## WHAT IS NEEDED
From the entries below, reproduce exactly the line containing "temperature 175.4 K |", the line containing "-0.39 eV/atom |", and every line in between, with nothing added.

## EXERCISE INPUTS

Simulation summary

compound; space group; system; theory; remark; result; measured
MgPt2Ni; P4/mmm; neutral Ni_Mg, 32-atom cell; r2SCAN; -; "mean outward shift of the defect site's first shell of neighbours -0.045 Å; largest shift of a host atom 0.050 Å"; -
TiMnO4; P21/c; S_O (next to 1 Mn and 2 Ti), 1 in 24; HSE06; -; "lattice constant a 5.405 Å; lattice constant b 4.545 Å; lattice constant c 5.389 Å; mean distance from the doped site to its 3 nearest neighbours 2.208 Å; change in volume per atom 3.573 %"; -
MgCu3Zn2; -; (10-10) film, about 11 Å thick, with Pt for the outermost Cu; vdW-DF2; -; density of states within about 0.2 eV of the Fermi level 0.310 states/eV per atom; -
ScInAl6N8; C2/m; neutral In-on-Al antisite (site 2 of 3), 32-atom cell; r2SCAN; -; "mean outward shift of the defect site's first shell of neighbours 0.109 Å; largest shift of a host atom 0.112 Å"; -
MgCdZr6; Cmmm; -; SevenNet-0 (machine-learned potential); -; formation energy 0.00 eV per atom; -
NaLi4NBr2; R-3m; neutral Na vacancy, 32-atom cell; r2SCAN; -; "mean outward shift of the defect site's first shell of neighbours 0.067 Å; largest shift of a host atom 0.195 Å"; -
hexagonal GST-147; P-3m1; Mn_Ge, 1 in 4; HSE06; -; "calculated widest gap near the Fermi level 0.592 eV; calculated gap between filled and empty levels 0.592 eV; net spin moment of the cell 5 μB; largest spin moment on one atom 4.456 μB"; GeSb4Te7 (amorphous): optical gap = 0.5 eV (film, optical transmission)
B-V2O5; C2/c; Re substituting for V, 1 in 8; r2SCAN; -; "net spin moment of the cell 2 μB; largest spin moment on one atom 0.607 μB"; -
Cs2BaI4; C2/m; -; TASK; -; electron effective mass 0.74 electron masses; -
TaNbAgS4; -; neutral V_Ta in a sheet, 28-atom cell; HSE12s+SOC; doubtful; work function 6.14 eV; -
AuAg2In4; P-1; -; HSE06; -; density of states within about 0.4 eV of the Fermi level 0.338 states/eV per atom; -
V5Ga3; I-4m2; neutral Vac_V (next to 6 Ga and 6 V), 32-atom cell; WC; -; density of states within about 0.4 eV of the Fermi level 0.803 states/eV per atom; -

DFT (PBEsol) gives orthorhombic Zr2ScLa3Mg2O2 (Fmmm) (remark: doubtful: the cell and its end members may not have kept one structure) an energy of mixing from MgSc2ZrO and MgLa2ZrO in the P4/mmm structure of 36.91 meV/atom.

MoRuAl in I4mm
functional: MS2
E_f: -0.4 eV/atom

Hf2SSe5Sn in P3m1, No. 156
functional: LDA
calculated electronic band gap: 0.3 eV

W2NbB2 in P4/mbm
functional: GGA-PBEsol
E_f: -0.4 eV/atom

TaMo5Pt2 in P-4m2
functional: r²SCAN
DOS within ~0.2 eV of EF: 1.023 states/eV per atom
| Compound | Space group | Case | Method | Result |
|---|---|---|---|---|
| Ag1 Au4 Sr1 | P-6m2 | - | PET-MAD-S 1.6 (machine-learned potential) | elastic constant C44 25.29 GPa; highest zone-centre vibration of the computed cell 174.5 cm⁻¹; Poisson's ratio (Hill average) 0.365; longitudinal speed of sound in a polycrystal 3.154 km/s; transverse speed of sound in a polycrystal 1.453 km/s; elastic Debye temperature 175.4 K |
| Ba1 Mg1 Si2 Sr1 Zn1 | Pmm2 | 1 + 1 superlattice | GGA-PBEsol | formation energy -0.39 eV/atom |
| Ba2 Ga1 Hg3 Sr2 | Pm | 2 + 2 superlattice | HSE | density of states within about 0.4 eV of the Fermi level 0.708 states/eV per atom |
| Au1 Cu1 Hf2 Sc4 | Pmmm | 2 + 2 superlattice | r²SCAN | density 7.974 g/cm³; mean distance to the nearest neighbour 2.945 Å; lattice constant a 3.211 Å; lattice constant b 8.123 Å; lattice constant c 12.73 Å; mean distance from Cu to its 12 nearest neighbours 2.964 Å |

Calculations on triclinic Bi3SbGe2O10 (P1, No. 1) with MACE-MPA-0 (machine-learned potential) yield a heat of formation of -1.6 eV/atom.

With vdW-DF3-opt1, we obtain for monoclinic ZrSn2S2Se4 (C2/m, No. 12) an atomic volume of 25 Å^3/atom.

With r2SCAN+D3(BJ), we obtain for white P (P-1, No. 2) (external pressure of 0.5 GPa) an atomic volume of 25 Å^3/atom. As measured, P (P-1) at ambient pressure has a volume of 26.47 Å³/atom (158 K, diffraction).

With HSEsol, we obtain for orthorhombic NiGe (Pnma) (+2% uniaxial strain along [001], other dimensions held) a calculated band gap E_g of 0.0 eV.

With PET-OMat-S (machine-learned potential), we obtain for HgIn2Se4 (P-42m) (remark: without LO-TO splitting) a highest optical phonon frequency at Γ of 196 cm⁻¹.

With r2SCAN+rVV10, we obtain for PbMg3SeTe3 (Pmm2) a heat of formation of -0.9 eV/atom.

With rSCAN, we obtain for tetragonal intermetallic PdIn2 (I4/mcm, No. 140) an atomic volume of 21 Å^3/atom.

Calculations on rhombohedral zirconium molybdenum sulfide ZrMoS4 (R3m, No. 160) with r2SCAN+D3(BJ) yield a heat of formation of -1.3 eV/atom.

Calculations on monoclinic CdAsS2Br (C2/m, No. 12) with r2SCAN+D4 yield a lowest Γ-point phonon frequency excluding acoustic modes (imaginary reported as negative) of -28.33 cm⁻¹.

With GGA-PBEsol, we obtain for tetragonal intermetallic Li2HfIn3 (P4/mmm, No. 123) a N(E) within ~0.4 eV of E_F of 0.393 states/eV per atom and a maximum zone-centre phonon frequency ω_max of the modelled cell of 339.7 cm⁻¹.

With r²SCAN, we obtain for tetragonal intermetallic CrMoPd8 (P4/m, No. 83) (lattice fixed to that of CrMoNi8) a N(E) within ~0.2 eV of E_F of 0.632 states/eV per atom.

With SCAN+rVV10, we obtain for rhombohedral magnesium scandium oxide MgSc2O4 (R3m, No. 160) a heat of formation of -3.7 eV/atom.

## RESPONSE TO THIS TASK
| Ag1 Au4 Sr1 | P-6m2 | - | PET-MAD-S 1.6 (machine-learned potential) | elastic constant C44 25.29 GPa; highest zone-centre vibration of the computed cell 174.5 cm⁻¹; Poisson's ratio (Hill average) 0.365; longitudinal speed of sound in a polycrystal 3.154 km/s; transverse speed of sound in a polycrystal 1.453 km/s; elastic Debye temperature 175.4 K |
| Ba1 Mg1 Si2 Sr1 Zn1 | Pmm2 | 1 + 1 superlattice | GGA-PBEsol | formation energy -0.39 eV/atom |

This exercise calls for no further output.